Is my comic worth untold fortunes? Or just $45? Or was I ripped off at $3.50? Stay tuned to find out, Spider-fans.
Only my brother and I will be interested in this Alex Ross Village Voice cover painting. So, check it out James.
OK, so just to get this out of the way: Yes, I saw Spider-Man 2, yes, it was awesome, yada yada yada. The movie explanation for why Dr. Octopus goes crazy makes a lot more sense than the comic book explanation (which was basically: "Hey, an explosion! I'm crazy now").
But this post is not about the awesomeness of a movie that you've already seen four times by now. No, this post is about what a stinking liar Spidey co-creator Stan Lee is.
Everybody who follows comics probably already knows Stan is a stinking liar. Take, for example, his tendency to retell the story of how he created Spider-Man...about twelve different ways. Some of which are physically impossible. And we all know the actual creation probably went something like this:
STAN LEE
What? Get out of my office! You're fired! And bring me that sack of money!
Stan's latest lie? I suppose he didn't expect me to remember when he said: "No, no I don't, I don't think I'm gonna have cameos in the sequels 'cause I think that gets to be a little much." Oh, is that so? Then who was that white-haired man saving someone from falling debris, eh, Mr. Lee? Or should I say...Mr. LIEBER??!?! I rest my case.
People who know me know that I fulfill two of the three international standard requirements for being a complete and total geek.
1. Into computers
2. Collects comic books
3. Plays role-playing games
You'll never take me alive, role-playing games!
Ahem. Anyway, I feel the need to plug my new favorite comic, She-Hulk before it gets cancelled, which, seeing as how I like it, will happen by the time I finish this... sentence... dammit!
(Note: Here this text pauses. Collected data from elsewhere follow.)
1. the reaction CH3C(O)CHC(CH2)O* → CH2C(O)CHC(CH2)O* + H* on Ru(10-15): r²SCAN+rVV10//rev-vdW-DF2 (remark: not checked against measurements) reaction energy at infinite separation of the adsorbed species -0.79 eV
First-principles data

HSEsol run on Sc4N2Se3 in C2/m, (010) surface, 3.7 Å film finished: calculated lowest direct band-gap energy E_dir = 3.577 eV
HISS run on K2AgVS4 in Fddd finished: calculated lowest direct band-gap energy E_dir = 2.861 eV
GW (G0W0@r²SCAN) run on HfI₆Na₂ in R-3, rhombohedral, 2D sheet, 1 layer thick finished: calculated lowest direct band-gap energy E_dir = 5.192 eV
HSE06+D3(BJ) run on CaSb2O4 in C2/m, sheet, 1 layer finished: calculated lowest direct band-gap energy E_dir = 4.384 eV, hole effective mass (harmonic mean over directions) = 0.824 mₑ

Marvel Comics originally created She-Hulk as a copyright stopgap measure in 1980, simply to reserve the name. In the original series, Jennifer Walters, a mild-mannered LAW-YHERRR, receives an emergency blood transfusion from her cousin Bruce Banner, a.k.a. the Hulk, thus turning her into a straightforward, female version of the Hulk, and causing her to tangle with such classic villains as "Man-Elephant."

Really.
Creatively, a second series in the early '90s changed the focus by adopting a cheesecake-and-comedy theme, breaking down the so-called "fourth wall" by addressing the reader.
The newest series builds on that comic mischievousness by placing Jen in the position of practicing "superhuman law" in the Marvel comic-book universe. Sort of like "Ally McBeal meets superheroes," but much, much better. Some of writer Dan Slott's ideas on the subject are utterly brilliant:

That's from issue #2, and it may be one of my favorite comic ideas of all time: Marvel comics, which years ago had been established as existing in the Marvel universe, can be used as evidence in court cases.
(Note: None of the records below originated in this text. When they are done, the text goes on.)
DFT results

DFT-PBEsol run on Hf2VIrO8 (Cmm2) finished: compression modulus = 242 GPa
PET-MAD-S 1.6 (machine-learned potential) run on CaMg2P2O8 (P-3) finished: compression modulus = 87 GPa
PET-OMat-S (machine-learned potential) run on NiAg5 (Cmmm) finished: compression modulus = 100 GPa
DFT-PBEsol run on K2PbZrTe4 (P2/m) finished: compression modulus = 29 GPa
DFT (LDA) run on CsKAg2O4 (C2) (remark: doubtful: it relaxed to a cell whose proportions differ from the given one's by over 8%) finished: compression modulus = 34 GPa
DFT-PBEsol run on Y3Ni2Cu (P4/mmm) finished: compression modulus = 88 GPa
PET-OMAD-S (machine-learned potential) run on Cu3Au-type Pd3Sn finished: compression modulus = 169 GPa
PET-OMat-S (machine-learned potential) run on Rh6ZnAgGa4 (I4/mmm) finished: compression modulus = 170 GPa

Ingenious. I like to envision this as the kind of law that all my disgruntled lawyer friends would rather be practicing.
Other favorite plot points so far:
In issue #3, Jen successfully argues that returns from the grave are possible by calling to the stand recently deceased Fantastic Four hero The Thing. She also references the Infinity War crossover of the early '90s, in which half of the Marvel Universe died and was subsequently resurrected.
In issue #4, Slott handles the obligatory Spider-Man crossover by giving the wall-crawler a chance to sue his journalistic nemesis, Daily Bugle editor J. Jonah Jameson, for libel. Sadly, Spidey is forced to drop the charges when he realizes that Peter Parker's faked photograph of Spidey-as-Electro (from Amazing Spider-Man #9) might make him equally liable. (That poor Spider-Man; he's such a hard-luck Charlie.)

Anyway, the new She-Hulk series is clever and funny, and since I like it, you should check it out before it gets utterly and vehemently cancelled. I believe Vegas has set the over/under at 4.5 more issues before that happens.